For what it's worth, Specto actually already uses this, I *think*. In the 0.2.2 series, if you look at the code in watch_web_static.py, you can see in lines 109-121:

        if (self.cached == 1) or (os.path.exists(self.cacheFullPath_)):
            self.cached = 1
            f = file(self.cacheFullPath_, "r")# Load up the cached version
            self.infoB_ = HTTPMessage(f)
            if self.infoB_.has_key('last-modified'):
                request.add_header("If-Modified-Since", self.infoB_['last-modified'])
            if self.infoB_.has_key('ETag'):
                request.add_header("If-None-Match", self.infoB_['ETag'])
        try:
            response = urllib2.urlopen(request)
        except (urllib2.URLError, BadStatusLine), e:
            self.error = True
            self.specto.logger.log(_("Watch: \"%s\" has error: ") % self.name + str(e), "error", self.__class__)

However,
- the code might not be elegant
- the code/logic might be wrong (after all, I took a long time doing it and I'm not sure I did it properly)

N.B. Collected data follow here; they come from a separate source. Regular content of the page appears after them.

Relaxed structures from a DFT study of a free-standing (-111) film of 6 cation layers cut from monoclinic (P21/c) HfO2; bare, doped with 2 La for Hf and 1 O vacancy per 44 Å² cell

They can include metastable forms, forms that only their symmetry keeps from distorting, and reference structures, such as a clean host or a free molecule. Many lattices were held, and may come from another functional. Learned potentials proposed many of the starting structures, and made any amorphous part.

A film (22 Hf, 2 La and 47 O atoms), relaxed in r2SCAN+rVV10:
71
Lattice="6.6928 0 0 3.2212 6.5086 0 0 0 32.1" pbc="T T F"
O 8.478 4.33 7.006
O 5.523 3.481 7.446
O 0.297 0.137 7.558
O 3.38 2.31 7.908
Hf 3.541 4.421 7.895
Hf 5.367 1.536 8.163
O 7.223 6.459 8.183
Hf 7.126 4.405 8.437
Hf 2.076 0.828 8.452
O 7.316 2.268 8.944
O 5.133 5.355 9.155
O 2.359 4.507 9.5
O 5.119 1.836 10.122
O 2.359 1.107 10.502
O 6.868 4.193 10.733
Hf 7.073 2.029 11.044
O 3.414 6.495 11.173
Hf 5.357 5.566 11.278
Hf 8.811 4.935 11.478
O 4.061 4.031 11.621
Hf 3.849 2.012 11.749
O 7.312 6.348 12.04
O 1.891 2.908 12.255
O 5.776 2.13 12.615
O 5.147 6.016 13.291
O 9.048 5.204 13.661
O 3.619 1.788 13.88
Hf 7.072 6.109 14.183
O 6.877 4.082 14.298
Hf 2.122 3.202 14.443
Hf 5.588 2.525 14.613
O 0.831 1.644 14.747
Hf 3.859 6.125 14.869
O 4.096 3.939 15.175
O 5.355 0.523 15.393
O 5.791 6.222 15.777
O 1.921 3.619 16.424
O 5.831 2.809 16.798
O 3.621 5.9 17.015
Hf 3.869 3.72 17.307
O 3.662 1.69 17.452
Hf 5.598 0.8 17.581
Hf 2.367 0.133 17.772
O 7.527 5.755 17.901
Hf 7.319 3.726 18.011
O 0.871 1.542 18.328
O 5.354 4.637 18.544
O 2.572 3.831 18.874
O 5.404 1.193 19.578
O 2.603 0.42 19.98
O 7.088 3.502 20.149
Hf 7.302 1.32 20.494
O 3.696 5.796 20.653
Hf 2.388 4.23 20.842
Hf 5.608 4.913 20.762
O 4.303 3.345 20.986
Hf 4.123 1.342 21.169
O 7.607 5.668 21.377
O 2.089 2.262 21.704
O 6.051 1.441 22.1
O 5.556 5.051 22.837
O 2.586 4.484 22.972
O 3.713 1.019 23.24
Hf 7.519 5.446 23.464
Hf 2.292 2.487 23.849
La 5.68 1.977 24.393
O 7.307 3.675 24.414
La 4.053 5.377 24.627
O 1.233 1.099 24.761
O 8.629 6.237 24.943
O 3.71 3.096 25.094

A film (22 Hf, 2 La and 47 O atoms), relaxed in r2SCAN+rVV10:
71
Lattice="6.6928 0 0 3.2212 6.5086 0 0 0 32" pbc="T T F"
O 8.478 4.282 6.98
O 5.511 3.458 7.419
O 0.289 0.131 7.535
Hf 3.53 4.419 7.881
O 3.373 2.328 8.006
O 7.184 6.449 8.049
Hf 5.353 1.519 8.144
Hf 2.067 0.808 8.436
Hf 7.116 4.401 8.401
O 7.308 2.258 8.938
O 5.129 5.342 9.137
O 2.317 4.612 9.459
O 5.127 1.713 10.113
O 2.352 1.052 10.494
O 6.862 4.167 10.708
Hf 7.062 1.993 11.031
Hf 5.351 5.521 11.275
O 3.425 6.473 11.28
O 4.025 3.979 11.485
Hf 8.801 4.897 11.463
Hf 3.846 1.974 11.729
O 7.307 6.3 12.069
O 1.884 2.872 12.232
O 5.747 2.225 12.575
O 5.174 5.766 13.32
O 9.035 5.089 13.668
O 3.627 1.71 13.847
Hf 7.064 6.02 14.204
Hf 2.121 3.093 14.435
O 0.784 1.523 14.508
Hf 5.587 2.419 14.609
O 6.898 4.02 14.554
Hf 3.861 6.037 14.866
O 4.098 3.835 15.219
O 5.36 0.419 15.398
O 5.756 6.423 15.763
O 1.989 3.119 16.447
O 5.775 2.507 16.786
O 3.634 5.756 16.976
Hf 3.87 3.51 17.338
Hf 5.659 0.565 17.626
O 7.49 5.598 17.558
Hf 5.585 6.471 17.797
Hf 7.298 3.594 17.933
O 3.818 1.547 18.186
O 5.402 4.496 18.25
O 0.825 1.436 18.411
O 2.479 3.936 18.752
O 8.935 6.505 19.764
O 7.166 3.733 20.072
O 5.681 6.386 20.099
O 4.157 3.644 20.428
Hf 2.352 4.592 20.682
La 0.728 1.314 20.852
La 4.089 1.378 20.893
Hf 5.679 4.625 21.195
O 5.847 2.637 21.961
O 7.613 5.502 22.023
O 3.72 5.628 22.01
O 2.294 2.747 22.086
O 5.628 4.684 23.305
O 4.193 1.258 23.464
O 7.212 1.243 23.626
Hf 5.706 2.694 23.904
Hf 2.344 2.26 24.051
Hf 3.981 5.741 24.077
Hf 7.29 5.74 24.052
O 3.856 3.555 24.64
O 7.505 3.591 24.598
O 2.414 0.192 24.914
O 8.968 5.921 25.02

A film (22 Hf, 2 La and 47 O atoms), relaxed in r2SCAN+rVV10:
71
Lattice="6.6928 0 0 3.2212 6.5086 0 0 0 32.1" pbc="T T F"
O 8.468 4.373 6.981
O 5.509 3.533 7.42
O 0.283 0.196 7.538
O 3.367 2.378 7.929
Hf 3.527 4.481 7.875
O 3.977 0.007 8.114
Hf 5.352 1.591 8.14
Hf 2.063 0.88 8.433
Hf 7.112 4.465 8.409
O 7.303 2.326 8.928
O 5.121 5.41 9.135
O 2.332 4.609 9.47
O 5.113 1.851 10.105
O 2.348 1.148 10.486
O 6.855 4.246 10.712
Hf 7.059 2.078 11.025
O 0.187 0.042 11.202
Hf 5.345 5.612 11.268
Hf 8.797 4.985 11.458
O 4.035 4.074 11.556
Hf 3.843 2.059 11.729
O 7.302 6.393 12.04
O 1.879 2.958 12.23
O 5.757 2.238 12.591
O 5.148 5.976 13.29
O 9.029 5.231 13.653
O 3.616 1.814 13.852
Hf 7.056 6.141 14.183
Hf 2.121 3.222 14.407
O 6.884 4.125 14.407
O 7.495 1.658 14.625
Hf 5.586 2.544 14.61
Hf 3.841 6.155 14.864
O 4.1 3.962 15.158
O 5.342 0.554 15.415
O 5.75 6.383 15.754
O 1.979 3.426 16.411
O 5.809 2.791 16.826
O 3.606 5.863 16.987
Hf 3.883 3.693 17.302
Hf 5.575 0.734 17.644
O 3.713 1.665 17.692
O 7.462 5.677 17.668
Hf 2.344 0.126 17.766
Hf 7.395 3.691 17.965
O 0.799 1.51 18.294
O 5.291 4.67 18.609
O 2.609 3.891 18.822
O 5.38 0.469 19.773
O 2.61 0.286 19.998
O 7.208 3.653 20.076
La 7.315 1.429 20.715
Hf 5.712 4.806 20.706
O 4.668 3.093 20.958
La 2.511 4.598 21.004
Hf 4.049 1.178 21.334
O 2.371 2.338 21.911
O 7.196 5.554 21.889
O 4.497 5.633 22.233
O 5.829 1.052 22.426
O 2.397 4.508 23.435
O 3.669 0.978 23.526
Hf 2.307 2.503 23.927
O 6.958 3.356 23.877
Hf 7.288 5.46 23.998
Hf 5.63 1.827 24.26
Hf 3.969 5.583 24.252
O 0.97 1.099 24.572
O 4.093 3.176 24.754
O 5.704 5.404 25.119
O 8.775 6.393 25.074

A film (22 Hf, 2 La and 47 O atoms), relaxed in r2SCAN+rVV10:
71
Lattice="6.6928 0 0 3.2212 6.5086 0 0 0 32.1" pbc="T T F"
O 8.472 4.297 7.017
O 5.515 3.452 7.454
O 0.289 0.112 7.572
O 3.372 2.288 7.938
Hf 3.533 4.397 7.907
Hf 5.359 1.509 8.175
O 7.212 6.432 8.18
Hf 7.118 4.379 8.447
Hf 2.069 0.799 8.468
O 7.308 2.242 8.961
O 5.125 5.326 9.168
O 2.346 4.501 9.507
O 5.115 1.789 10.137
O 2.352 1.072 10.519
O 6.86 4.164 10.746
Hf 7.063 1.999 11.061
O 3.41 6.468 11.212
Hf 5.351 5.534 11.295
Hf 8.804 4.905 11.488
O 4.046 3.997 11.609
Hf 3.847 1.981 11.763
O 7.307 6.315 12.062
O 1.884 2.879 12.264
O 5.763 2.131 12.628
O 5.149 5.929 13.314
O 9.036 5.163 13.679
O 3.618 1.743 13.89
Hf 7.067 6.07 14.203
Hf 2.117 3.154 14.441
O 6.875 4.05 14.389
Hf 5.582 2.474 14.648
O 0.807 1.587 14.691
Hf 3.852 6.079 14.887
O 4.089 3.892 15.196
O 5.342 0.47 15.452
O 5.783 6.286 15.785
O 1.94 3.431 16.434
O 5.792 2.716 16.826
O 3.614 5.825 17.017
Hf 3.839 3.637 17.351
Hf 5.637 0.693 17.663
Hf 2.337 0.092 17.788
O 3.755 1.618 17.821
O 7.488 5.669 17.897
Hf 7.326 3.628 18.015
O 0.834 1.521 18.322
O 5.304 4.601 18.552
O 2.54 3.769 18.862
O 5.777 0.43 19.802
O 2.324 0.281 19.923
O 6.953 3.402 20.118
Hf 0.691 1.386 20.726
Hf 5.585 4.874 20.707
La 8.965 4.689 20.971
La 4.047 1.365 21.211
O 4.269 3.589 21.165
O 2.032 2.392 21.918
O 4.219 6.101 21.972
O 6.929 5.463 22.066
O 6.095 1.784 22.283
O 2.399 4.669 23.318
O 3.853 1.176 23.594
Hf 2.38 2.682 23.91
Hf 7.345 5.614 24.126
Hf 3.99 5.74 24.114
Hf 5.784 2.057 24.233
O 1.063 1.222 24.364
O 7.194 3.564 24.496
O 4.221 3.473 24.585
O 5.71 0.064 25.021
O 5.683 5.678 25.083

A film (22 Hf, 2 La and 47 O atoms), relaxed in r2SCAN+rVV10:
71
Lattice="6.6928 0 0 3.2212 6.5086 0 0 0 32.3" pbc="T T F"
O 8.629 4.305 6.997
O 5.67 3.459 7.439
O 0.451 0.099 7.559
O 3.531 2.272 7.885
Hf 3.693 4.393 7.883
Hf 5.514 1.509 8.159
O 7.38 6.426 8.202
Hf 7.278 4.371 8.43
Hf 2.228 0.799 8.455
O 7.459 2.236 8.93
O 5.285 5.326 9.169
O 2.52 4.448 9.489
O 5.261 1.823 10.116
O 2.502 1.092 10.498
O 7.012 4.162 10.72
Hf 7.215 2.002 11.038
O 3.567 6.46 11.153
Hf 5.507 5.545 11.279
Hf 8.942 4.915 11.453
O 4.223 4.014 11.671
Hf 4.002 1.976 11.757
O 7.435 6.321 12.02
O 2.034 2.883 12.246
O 5.936 2.049 12.614
O 5.31 6.123 13.34
O 9.149 5.187 13.566
O 3.741 1.78 13.892
O 6.984 4.051 14.205
Hf 7.213 6.066 14.239
Hf 2.263 3.206 14.401
Hf 5.682 2.544 14.616
Hf 3.893 6.112 14.748
O 1.04 1.698 15
O 4.255 4.02 15.048
O 5.556 0.526 15.146
O 2.108 4.169 16.211
O 6.479 6.119 16.202
O 5.501 2.66 16.733
O 3.898 5.971 16.787
Hf 3.871 3.866 17.316
La 5.342 0.406 17.598
O 3.145 2.013 17.699
La 7.326 3.534 17.849
Hf 2.178 0.254 17.903
O 7.333 1.334 18.535
O 5.369 4.762 18.574
O 2.514 4.603 18.847
O 5.284 1.034 19.81
O 2.561 0.365 20.003
O 7.106 3.463 20.284
Hf 7.174 1.3 20.642
O 4.153 3.318 20.829
Hf 5.555 4.855 20.821
Hf 2.298 4.292 20.975
O 3.666 5.839 21.009
Hf 3.999 1.281 21.307
O 7.456 5.637 21.606
O 2.077 2.197 21.801
O 5.898 1.689 22.221
O 5.363 4.952 22.844
O 2.467 4.386 23.129
O 3.776 0.967 23.411
Hf 2.316 2.429 23.869
Hf 7.202 5.323 23.91
O 1.001 0.869 24.128
Hf 5.728 1.719 24.197
O 7.164 3.278 24.404
Hf 4.092 5.307 24.375
O 4.087 3.113 24.779
O 8.817 6.274 24.885
O 5.81 5.504 25.303

A film (22 Hf, 2 La and 47 O atoms), relaxed in r2SCAN+rVV10:
71
Lattice="6.6928 0 0 3.2212 6.5086 0 0 0 32.4" pbc="T T F"
O 8.569 4.238 6.978
O 5.596 3.418 7.418
O 0.381 0.076 7.525
Hf 3.613 4.373 7.89
O 3.466 2.282 7.995
O 7.277 6.405 8.05
Hf 5.451 1.475 8.131
Hf 2.157 0.768 8.419
Hf 7.207 4.352 8.398
O 7.399 2.211 8.912
O 5.224 5.298 9.137
O 2.391 4.561 9.469
O 5.237 1.679 10.101
O 2.418 1.025 10.474
O 6.939 4.08 10.719
Hf 7.164 1.938 11.032
Hf 5.43 5.465 11.247
O 3.505 6.405 11.272
O 4.105 3.906 11.447
Hf 8.859 4.836 11.487
Hf 3.947 1.912 11.688
O 7.337 6.263 11.988
O 1.955 2.785 12.29
O 5.904 2.071 12.633
O 5.126 5.576 13.319
O 9.125 5.03 13.661
O 3.775 1.882 13.777
O 7.057 3.731 14.424
La 7.074 6.057 14.441
Hf 2.232 3.009 14.543
Hf 5.532 2.577 14.602
Hf 3.847 5.957 14.784
O 1.756 1.117 15.16
O 5.754 0.706 15.278
O 4.089 3.886 15.312
O 1.983 3.647 16.557
O 5.799 2.941 16.902
O 4.053 5.852 16.9
O 7.025 5.701 17.114
Hf 3.874 3.777 17.482
La 5.618 0.619 17.716
O 3.556 1.802 17.777
Hf 2.311 0.242 18.043
Hf 7.27 3.8 18.065
O 0.926 1.703 18.581
O 5.37 4.725 18.807
O 2.441 4.497 18.925
O 5.423 1.181 19.929
O 2.629 0.45 20.127
O 7.148 3.599 20.302
Hf 7.3 1.441 20.697
Hf 5.603 4.951 20.941
O 4.211 3.418 21.011
O 3.704 5.939 20.968
Hf 2.348 4.397 21.076
Hf 4.104 1.386 21.403
O 7.524 5.726 21.716
O 2.134 2.321 21.899
O 6.017 1.786 22.319
O 5.396 5.161 22.957
O 2.553 4.529 23.234
O 3.861 1.111 23.494
Hf 2.399 2.571 23.966
Hf 7.271 5.467 24.014
O 1.089 1.023 24.307
Hf 5.814 1.859 24.29
O 7.23 3.427 24.461
Hf 4.161 5.45 24.511
O 4.165 3.249 24.886
O 8.884 6.414 24.986
O 5.894 5.628 25.422

A film (22 Hf, 2 La and 47 O atoms), relaxed in r2SCAN+rVV10:
71
Lattice="6.6928 0 0 3.2212 6.5086 0 0 0 32.4" pbc="T T F"
O 8.572 4.159 6.987
O 5.582 3.371 7.424
O 0.388 0.027 7.523
Hf 3.613 4.334 7.898
O 7.238 6.357 7.953
Hf 5.431 1.417 8.119
O 3.463 2.251 8.097
Hf 2.153 0.705 8.443
Hf 7.195 4.316 8.396
O 7.386 2.164 8.914
O 5.22 5.256 9.175
O 2.38 4.619 9.453
O 5.228 1.495 10.089
O 2.419 0.958 10.51
O 6.943 4.06 10.693
Hf 7.142 1.892 11.005
Hf 5.427 5.39 11.332
O 4.071 3.849 11.446
O 3.564 6.369 11.394
Hf 8.864 4.835 11.468
Hf 3.945 1.838 11.711
O 7.321 6.19 12.104
O 1.923 2.829 12.283
O 5.823 2.094 12.477
O 5.336 5.295 13.48
O 9.1 5.066 13.6
O 3.63 1.58 13.826
Hf 7.202 5.993 14.34
Hf 2.247 3.04 14.369
O 0.999 1.484 14.63
La 5.631 2.67 14.683
Hf 3.903 6.018 14.92
O 7.447 4.095 15.292
O 5.45 0.348 15.501
O 3.73 3.948 15.5
O 5.796 6.145 15.845
O 5.497 2.588 17.118
O 3.687 5.913 17.09
O 2.798 2.176 17.217
Hf 3.933 3.842 17.612
Hf 5.721 0.719 17.795
Hf 2.325 0.287 17.853
La 7.397 3.75 17.952
O 7.415 6.076 17.982
O 0.784 1.418 18.616
O 5.346 4.774 18.735
O 2.655 4.207 19.079
O 5.348 1.238 19.76
O 2.605 0.519 20.103
O 7.134 3.547 20.408
Hf 7.306 1.391 20.705
Hf 5.614 4.974 20.905
O 3.673 5.903 20.93
O 4.278 3.407 21.134
Hf 2.35 4.346 21.147
Hf 4.088 1.366 21.361
O 7.536 5.732 21.672
O 2.141 2.278 21.919
O 6.018 1.615 22.292
O 5.387 5.269 22.92
O 2.559 4.519 23.255
O 3.853 1.097 23.481
Hf 2.404 2.541 23.972
Hf 7.267 5.467 23.992
Hf 5.803 1.833 24.26
O 7.195 3.413 24.331
O 1.096 1.03 24.407
Hf 4.169 5.446 24.501
O 4.181 3.233 24.862
O 8.879 6.399 24.974
O 5.907 5.576 25.413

I don't know if that is conforming to your suggestions, or if you meant that
- some piece is missing?
- something is not working properly?

Also, I think the etag headers may not work properly with websites that use advertising/dynamic content, so, if I remember correctly my own code, the "error margin" (difference percentage based on file sizes) would override it.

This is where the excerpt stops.